• **WHAT IS BEING ASKED**:
According to the tutorial on statistical visualizations with AlgebraOfGraphics.jl, which operator is used to add statistical transformations to a layer?

• **EXTRACTED TEXT**:
──────────────────────────────

Plotting Statistical Visualizations with AlgebraOfGraphics.jl

Authors

Jose Storopoli

Juan Oneto

In this tutorial, we’ll explore different statistical transformations that we can apply to our visualizations with AoG.jl.

These can be added to any AoG.jl layer with the * operator.

We will also cover some geometries that are commonly used with the statistical visualization functions: Contour and Heatmap

Statistical transformations are paired with defaults for visual(), so you don’t need to specify a visual() yourself. You just add the data() layer along with a mapping() layer and finalize with a statistical transformation layer.

We’ll cover 6 statistical transformation functions:

1 📋 stat_*() - AoG.jl Table

The table below references ggplot2’s stat_*() to AoG.jl statistical visualizations functions:

ggplot2 AoG.jl
geom_bar() or stat_count() frequency()
stat_summary(fun = "mean") expectation()
geom_histogram() or stat_bin() histogram()

──────────────────────────────

• **AVAILABLE DATA**:

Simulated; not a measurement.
{"formula": "In2Se2S", "space_group": "C2/m", "property": "large polarons", "method": {"name": "r²SCAN+rVV10, by Fröhlich's model and Feynman's solution of it, from the band masses, the Born charges and the vibrations at Γ, with the response to a field in r²SCAN", "program": "dft", "known_error": "In our tests on six simple semiconductors and halides, the electrons' coupling lay within 20% of the value that follows from measurements in five (listed by Devreese, arXiv:cond-mat/0004497) and was half of it in CuCl (whose measured phonon we took from memory), and holes, edges of d or f bands and compounds of Pb, Bi or Po weren't tested."}, "notes": ["Spin–orbit coupling is left out. Where an edge is made of the levels of In or Se, other than s levels, it can change that carrier's mass severalfold, and the other values change with the mass.", "Masses are in electron masses, at the polar phonons' energy from each band edge, and α is the Fröhlich coupling. The model leaves out short-range forces, which can trap a carrier whatever its α.", "Here k is in the reciprocal vectors of the cell that is given.", "The remaining notes are on the crystal's structure and ground state.", "The gap in r²SCAN+rVV10 is typically 20 to 30% too narrow, by our tests."], "caution": "The crystal's structure or ground state is in some doubt; see the notes after the results.", "structure": {"cell": {"a": 20.118, "b": 3.967, "c": 6.797, "beta": 88.14}, "sites": [["In", "4i", 0.1189, 0, 0.4444], ["In", "4i", 0.3357, 0, -0.0011], ["Se", "4i", 0.1009, 0, 0.8141], ["Se", "4i", 0.4396, 0, 0.7226], ["S", "4i", 0.2209, 0, 0.2099]], "relaxed_in": "r²SCAN+rVV10", "starting_structure": "a calculated one from the Alexandria database"}, "values": {"electron_frohlich_coupling": 0.547, "electron_polaron_binding_meV": 15, "electron_polaron_mass_m_e": 0.17, "hole_frohlich_coupling": 1.41, "hole_polaron_binding_meV": 40, "hole_polaron_mass_m_e": 1.1, "mean_longitudinal_polar_phonon_meV": 28}, "ground_state": {"method": "r²SCAN+rVV10", "program": "dft", "energy_above_hull_meV_per_atom": 45, "magnetic_order": "none"}, "notes_on_the_results": {"notes": ["ε∞ is 6.89 and ε₀ is 12.3, and 1/ε∞ − 1/ε₀, as a mean over directions, is 0.0621. The longitudinal polar modes that screen most lie between 20 and 40 meV.", "Electrons, at Γ: the conductivity mass is 0.16, and α uses ⟨√m⟩² = 0.16. Summed over the polar modes, α is 0.55, and with a mean phonon of 28 meV the length √(ħ/2mω) is 29.6 Å. The polaron is bound by 15.3 meV, and its mass is 0.17.", "Holes, at a point near k = (0.5, 0.2, −0.19): the conductivity mass is 0.77, and α uses ⟨√m⟩² = 1.0. Summed over the polar modes, α is 1.41, and with a mean phonon of 28 meV the length √(ħ/2mω) is 11.8 Å. The polaron is bound by 39.6 meV, and its mass is 1.1. With the band's anisotropy, the coupling is taken to add to the polaron's mass as α = 1.84 would in a round band. By direction and band, the masses run from about 0.35 to 4.2 or more, so one mass stands for them only roughly. Another valley at the zone-boundary point k = (1, 0, 0), 0.06 eV further from the gap, is left out.", "The remaining notes are on the crystal's structure and ground state.", "The crystal's relaxation moved far from the starting structure."]}, "run_times": {"this_property": ["r²SCAN+rVV10 finite-difference Γ-point phonons with their ground state (10 atoms, 60 k-points): 65 s on 16 vCPUs (AMD EPYC).", "r²SCAN DFPT permittivity and Born charges with their ground state (10 atoms, 60 k-points, further k-points of its own for the field's response): 71 s on 16 vCPUs (AMD EPYC).", "r²SCAN+rVV10 single point with band energies, 4 runs (10 atoms, 36 k-points): from 7 s (bands at 45 k-points) to 16 s (bands at 393 k-points) on 16 vCPUs (AMD EPYC), summing to 39 s.", "r²SCAN+rVV10 single point with band energies, 2 runs (10 atoms, 36 k-points): 9 s (bands at 1 k-point) and 11 s (bands at 14 k-points) on 4 vCPUs (AMD EPYC).", "Together these used 48 vCPU-minutes."]}}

──────────────────────────────

• **FINAL ANSWER**:
The * operator.